You don't need to test weekly either. I've never understood this. These gains take months to accumulate and PM accuracy is only +/- 2.5%. So say you test one week and you're at 350 and next week you're at 355. You realistically are just inside the margin of error so nothing can be derived from this. Moreover, you can train FTP as low as 85% of threshold up to 108% of threshold so the zone is HUGE. Personally I feel that if I go out and bust out 95% for a 2x20 one day, but then next week I hit 98% its really not necessarily a gain since there are so many long and short term factors that go into stuff you know? In my mind a rider can adjust targets by PE as they go and test as infrequently as at the start and end of a block, which could be 6-8weeks.

Rollin' Polish said...


I've seen those studies and they have flawed designs and the time frame is too short. Of course people will gain threshold power by doing 3-8weeks of vo2 max work. In the first there is no control for lower intensity and they didn't take valuable blood bio markers to establish CK, hemoglobin, hematocrit, etc. values. This is really important as vo2 work can actually LOWER hematocrit and hemoglobin when used too long and decrease aerobic efficiency even though watts go up. This is one of the main reasons why EPO, artificial hemoglobin, and saline infusions have such huge benefits- imagine doing vo2 max workouts and being able to erase all of the negative effects thereof. I digress, but if you think about the average training week a rider can easily blunt their aerobic workouts by driving down these values by doing too much top end. Judging by blood work from last year to this year, my hematocrit was 39 in January 2012 and was 47 this week. I'm also faster this year and the key difference is that I've done 0 L5/top end work so far. I think that training in the mid 40's is probably better overall than burning out and training in the high 30s. My hemaglobin is also dramatically up, so overall my body can carry more oxygen at the same threshold so I've accomplished a higher stroke volume (prime benefit of vo2 intervals) without the undue sides. Pretty interesting, but N=1

I agree that in the short term these types of intervals make sense mainly to quickly tune up for a peak race. 3 weeks isn't that much, but some coaches have 3 of these workouts a week for months on end and I just don't get that. Numbers might go up, but aerobic efficiency might not its a huge trade off.

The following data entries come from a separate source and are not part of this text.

Simulation summary

crystal & symmetry & case & functional & remark & result & measured \\
\hline
dhcp Al & P63/mmc & - & DFT-PBE & - & length of lattice vector a 2.848 Å; unit cell dimension c 9.394 Å; crystallographic density D$_{x}$ 2.715 g/cm³; average distance from each atom to its closest neighbor 2.848 Å; shortest nearest-neighbor distance 2.848 Å & Al (fcc, Fm-3m): density 2.71 g/cm³ (293 K) \\
LiAgNb2N3F3 & C2 & - & DFT (LDA) & doubtful: it includes the strain energy of another functional's geometry & E$_{form}$ -1.68 eV atom⁻¹ & - \\
monoclinic ordered Ge$_{0.75}$Si$_{0.25}$O$_{2}$ & C2, monoclinic & neutral Ge vacancy (V$_{Ge}$) (site 2 of 2), periodic cell with 24 atoms & r²SCAN+rVV10 & - & total spin magnetic moment of the cell 4 Bohr magnetons; largest atomic spin magnetic moment 0.847 Bohr magnetons & - \\
monoclinic InAl$_{5}$PAs$_{5}$ & Cm, monoclinic & neutral In antisite on the Al site (In$_{Al}$) (site 3 of 5), periodic cell with 36 atoms & DFT-r2SCAN & - & average displacement of first-nearest-neighbor atoms away from the defect site 0.141 Å; largest displacement magnitude among host-lattice atoms 0.147 Å & - \\
tetragonal Na$_{4}$MgTe$_{2}$Br$_{2}$ & I4/mmm, tetragonal & - & DFT-PBE & - & m$_{e}$* 0.32 m0 & - \\
rhombohedral WSiC$_{2}$ & R3m, rhombohedral & - & PET-OMat-S (machine-learned potential) & - & c$_{44}$ 67.52 GPa; VRH Poisson's ratio 0.336; longitudinal sound speed in the polycrystalline material 6.206 km/s; transverse sound velocity v$_{t}$ of the polycrystalline aggregate 3.083 km/s; θ$_{D}$^el 453.6 K & - \\
A15 V$_{3}$Ir & - & Ni dopant on an Ir site (Ni$_{Ir}$), 25% Ni-doped & DFT-PBEsol & - & electronic density of states near the Fermi level (within about 0.4 eV) 0.925 states/eV per atom & - \\
tetragonal Ba$_{2}$AlNbO$_{6}$ & P4/mmm, tetragonal & neutral O vacancy (V$_{O}$) (next to 1 Al and 1 Nb), periodic cell with 30 atoms & DFT-PBE & doubtful: the moment doesn't fit the electron count, so bands are partly filled on this k-mesh & total spin magnetic moment of the cell 1 Bohr magnetons; largest atomic spin magnetic moment 0.070 Bohr magnetons & - \\
half-Heusler YPdSb & F$\bar{4}$3m, cubic & neutral Y vacancy (V$_{Y}$), 24-site supercell, all Δμ = 0 relative to the elemental phases & DFT (LDA) & doubtful: it includes the strain energy of another functional's geometry & formation energy E$_{f}$ 5.13 eV & - \\
orthorhombic NaCoF$_{4}$ (010) surface & Cmmm, orthorhombic & 14.2 Å thick & PBEsol+U & - & largest atomic spin magnetic moment 3.250 Bohr magnetons & - \\
CaZn2Si2 & Imm2 & (100) surface, 6.1 Å film & DFT-PBE & - & E$_{vac}$ − E$_{F}$ 3.83 eV & - \\
moncheite (PtTe$_{2}$) & - & neutral Pt antisite on the Te site (Pt$_{Te}$), supercell of 27 atoms, under platinum-rich conditions & DFT-r2SCAN & doubtful & formation energy E$_{f}$ 0.16 eV & - \\
rhombohedral CaHfO$_{2}$F$_{2}$ & R3m, rhombohedral & neutral Ca vacancy (V$_{Ca}$), periodic cell with 24 atoms & DFT (LDA) & doubtful & theoretical largest eigenvalue gap in the neighborhood of the Fermi level 4.810 eV & - \\
tetragonal NaAlSi & P4/nmm, tetragonal & neutral Si vacancy (V$_{Si}$), +0.75% biaxial strain in the (001) plane, 24-atom supercell & DFT-PBEsol & - & average displacement of first-nearest-neighbor atoms away from the defect site -0.038 Å; largest displacement magnitude among host-lattice atoms 0.054 Å & - \\
orthorhombic Zn$_{3}$O$_{2}$S (100) surface & Imm2, orthorhombic & 6.9 Å thick & PBE+D3+U & doubtful: it includes the strain energy of another functional's geometry & E$_{surf}$ 0.82 J m-2 & - \\
rhombohedral GeSb$_{2}$Se$_{4}$ & R3m, rhombohedral & two-dimensional (2D) nanosheet, 1L & rev-vdW-DF2 & doubtful & ionisation energy 5.05 eV & - \\
trigonal In$_{3}$As$_{2}$Sb & P3m1, trigonal & neutral As vacancy (V$_{As}$) (site 2 of 4), periodic cell with 36 atoms & DFT (LDA) & doubtful & total spin magnetic moment of the cell 0.298 Bohr magnetons; largest atomic spin magnetic moment 0.052 Bohr magnetons & - \\
rhombohedral RbKSn$_{2}$O$_{3}$ & R$\bar{3}$m, rhombohedral & - & SevenNet-0 (machine-learned potential) & - & V/N 23.4 Å^3/atom & - \\
rhombohedral Ga$_{3}$Ge$_{2}$ & R$\bar{3}$m, rhombohedral & - & DFT-r2SCAN & - & electronic density of states near the Fermi level (within about 0.2 eV) 0.403 states/eV per atom & - \\
tetragonal LiCuO & I4/mmm, tetragonal & - & HSE06+D4 & - & theoretical electronic band gap 2.23 eV & - \\
trigonal AlGa$_{3}$Te$_{2}$SeS & P3m1, trigonal & - & DFT (LDA) & - & reciprocal of the direction-averaged inverse hole effective mass 0.309 m0 & - \\
trigonal LaYO$_{3}$ (11$\bar{2}$0) surface & P3m1, trigonal & 7.6 Å thick & DFT (LDA) & - & ionisation energy 4.54 eV & - \\
Ti2VPt & Fm-3m & Ag substituting for Pt, 1 in 8 & DFT-PBE & - & electronic density of states near the Fermi level (within about 0.4 eV) 0.999 states/eV per atom; spin polarization near the Fermi level -33.64 %; total spin magnetic moment of the cell 6.26 Bohr magnetons; largest atomic spin magnetic moment 0.911 Bohr magnetons & - \\
1T-NiTe$_{2}$ (10$\bar{1}$0) surface & P$\bar{3}$m1, trigonal & 6.7 Å thick & r²SCAN+rVV10 & doubtful & electronic density of states near the Fermi level (within about 0.2 eV) 0.402 states/eV per atom & - \\
In2TaSbO8 & Cm & - & SevenNet-0+D3(BJ) (machine-learned potential) & - & incompressibility 93 GPa & - \\
orthorhombic ordered NbAs$_{0.5}$P$_{0.5}$ (010) surface & Imm2, orthorhombic & 3.4 Å thick & DFT-PBEsol & - & average distance from each atom to its closest neighbor 2.430 Å; vertical distance between the film's topmost and bottommost nuclei 4.778 Å; shortest nearest-neighbor distance 2.393 Å & - \\
Sb$_{2}$Se$_{2}$Te & - & Si dopant on a Sb site (Si$_{Sb}$) (next to 6 Se) in a sheet, doped with 7.14% silicon, biaxially strained in-plane by -1.6% & DFT (LDA) & doubtful & E$_{vac}$ − E$_{F}$ 5.14 eV & - \\
HfNb2WO8 & Pmmm & - & DFT-PBEsol & - & electronic density of states near the Fermi level (within about 0.4 eV) 0.478 states/eV per atom & - \\
fluorite-type PtAl2 & Fm-3m & (111) surface, 13.6 Å film & RPBE & doubtful: it includes the strain energy of another functional's geometry & E$_{surf}$ 1.11 J m-2 & - \\
ordered HfTe$_{0.75}$Se$_{1.25}$ & - & two-dimensional (2D) nanosheet & MACE-MPA-0 (machine-learned potential) & doubtful: the cell and its end members may not have kept one structure & mixing energy relative to isostructural HfSe$_{2}$ and HfTe$_{2}$ sheets 3.768 meV/atom & - \\
BaTiO3 & Pm & neutral O vacancy (next to 2 Ti), under -1% of biaxial strain in the (001) plane, 30-atom cell, from the pure elements & MACE-MPA-0 (machine-learned potential) & - & formation energy E$_{f}$ 5.28 eV & - \\
rhombohedral CdPbSSe & R3m, rhombohedral & - & DFT-PBEsol & - & length of lattice vector a 4.070 Å; unit cell dimension c 19.89 Å & - \\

4 minutes is simply not long. Blood lactate might surpass 4mmol, but in lots of cases it might not either. Also, time at 4mmol is extremely low- you might get 1 minute. This is why the longer intervals make sense when you're essentially trying to increase your wattage and duration spent at 4mmol of blood lactate. A 20min interval will be at the very least 75% of time at this level so a 2x20 gives you 30min of time at threshold vs. a 6x4 giving you 6min. So yah, they have an effect, but its pretty miniscule compared to longer efforts. Combined with the high risk factor and the fact that they have a limited usage window, its just not as sustainable in the long term for overall development. I think at some point though a rider does need this work and they can be used for FTP development i.e. 8-10x5min @100%-105% of FTP with 1 min rest or less being one protocol that comes to mind especially for someone that might race in MABRA.

Lastly on this subject, most studies that actually compare shorter to longer intervals rely on a very flawed study by Baumgarter et. al, which compared these intervals to people riding 4hrs of L1 a week and then determined that the aerobic utility of the workouts were high. The study also only lasted 8 weeks.

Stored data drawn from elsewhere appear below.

{"formula": "Ga7P5Sb2", "sg": "R3m", "xc": "PBEsol", "remark": "without LO-TO splitting", "highest zone-center phonon frequency [cm-1]": 362}
{"formula": "Cu2HgGeS2Te2", "sg": "C2", "xc": "PBEsol", "remark": "without LO-TO splitting", "highest zone-center phonon frequency [cm-1]": 331}
{"formula": "MgVCl6", "sg": "R-3", "xc": "r2SCAN", "remark": "without LO-TO splitting", "highest zone-center phonon frequency [cm-1]": 335}
{"formula": "Ba3PtO4", "sg": "I4/mmm", "case": "+0.5% biaxial strain in the (001) plane", "xc": "r2SCAN", "remark": "without LO-TO splitting", "highest zone-center phonon frequency [cm-1]": 612}
{"formula": "BaSi2", "sg": "P4332", "case": "+2.4% biaxial strain in the (001) plane, other dimensions held", "experiment": "BaSi2 (orthorhombic, Pnma): highest zone-centre phonon = 486 cm⁻¹ (film, Raman microscopy)", "xc": "r2SCAN", "remark": "without LO-TO splitting", "highest zone-center phonon frequency [cm-1]": 324}
{"formula": "L12 Pd3Sn", "sg": "Pm-3m", "xc": "vdW-DF3-opt1", "remark": "without LO-TO splitting", "highest zone-center phonon frequency [cm-1]": 212}
{"formula": "LaCuOTe", "sg": "P4/nmm", "xc": "PBEsol", "remark": "without LO-TO splitting", "highest zone-center phonon frequency [cm-1]": 403}
{"formula": "RbLiWO4", "sg": "I-4", "case": "-3.6% [001] uniaxial strain", "xc": "HSE06", "remark": "without LO-TO splitting", "highest zone-center phonon frequency [cm-1]": 985}
{"formula": "LaHgHfP3", "sg": "P21/m", "xc": "MACE-MPA-0 (machine-learned potential)", "remark": "without LO-TO splitting", "highest zone-center phonon frequency [cm-1]": 315}
{"formula": "CoPt2Ni", "sg": "P2/m", "case": "(001) biaxial strain, ε = -1.2%", "xc": "SevenNet-l3i5 (machine-learned potential)", "remark": "without LO-TO splitting", "highest zone-center phonon frequency [cm-1]": 284}
{"formula": "Ba2TiZrO6", "sg": "Amm2", "xc": "PBEsol", "remark": "without LO-TO splitting", "highest zone-center phonon frequency [cm-1]": 711}
{"formula": "InSn", "sg": "P4/mmm", "xc": "SevenNet-0 (machine-learned potential)", "remark": "without LO-TO splitting", "highest zone-center phonon frequency [cm-1]": 48}
{"formula": "Mg3GaC", "sg": "Pm-3m", "xc": "vdW-DF2", "remark": "without LO-TO splitting", "highest zone-center phonon frequency [cm-1]": 511}
{"formula": "Mg3HgS4", "sg": "P-43m", "case": "+3% biaxial strain in the (110) plane, other dimensions held", "xc": "PBEsol", "remark": "without LO-TO splitting", "highest zone-center phonon frequency [cm-1]": 310}
{"formula": "Ra3SrSe4", "sg": "Cmmm", "xc": "PET-MAD-S 1.6 (machine-learned potential)", "remark": "without LO-TO splitting", "highest zone-center phonon frequency [cm-1]": 155}
{"formula": "Pd5GeP", "sg": "P4/mmm", "xc": "SevenNet-0 (machine-learned potential)", "remark": "without LO-TO splitting", "highest zone-center phonon frequency [cm-1]": 284}
{"formula": "Sc4AgZn", "sg": "P4/mmm", "xc": "MACE-MPA-0 (machine-learned potential)", "remark": "without LO-TO splitting", "highest zone-center phonon frequency [cm-1]": 170}
{"formula": "D022 NbPd3", "sg": "I4/mmm", "case": "+5.4% [110]/[001] shear strain", "xc": "r2SCAN", "remark": "without LO-TO splitting", "highest zone-center phonon frequency [cm-1]": 209}
{"formula": "SrScCuTe3", "sg": "Cmcm", "xc": "PBEsol", "remark": "without LO-TO splitting", "highest zone-center phonon frequency [cm-1]": 221}
{"formula": "HfPd6In", "sg": "P4/mmm", "xc": "HSE06", "remark": "without LO-TO splitting", "highest zone-center phonon frequency [cm-1]": 196}
{"formula": "In4Al2AsSb5", "sg": "P3m1", "case": "(0001) biaxial strain, ε = -1%", "xc": "PBEsol", "remark": "without LO-TO splitting", "highest zone-center phonon frequency [cm-1]": 315}
{"formula": "Sr3Se2Te", "sg": "P-3m1", "xc": "r2SCAN", "remark": "without LO-TO splitting", "highest zone-center phonon frequency [cm-1]": 177}
{"formula": "Pt4AgTiCu4", "sg": "Pmmm", "xc": "EAM (force field)", "remark": "doubtful: it relaxed to a cell whose proportions differ from the given one's by over 8%; without LO-TO splitting", "highest zone-center phonon frequency [cm-1]": 263}
{"formula": "GeSi2", "sg": "I-4m2", "case": "(001) biaxial strain, ε = -1%", "xc": "r2SCAN", "remark": "without LO-TO splitting", "highest zone-center phonon frequency [cm-1]": 494}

The HIT study re HGH really isn't HIT since only 25% on the bike was done at lactate threshold. HIT would be around 115%+ of Lactate threshold or more, over 200% for Tabata style workouts. Also, the problem with that study is that HGH does spike with exercise in the short term, but over the long term the spikes in cortisol and other stress hormones can impact its release. Diet also plays into this as well.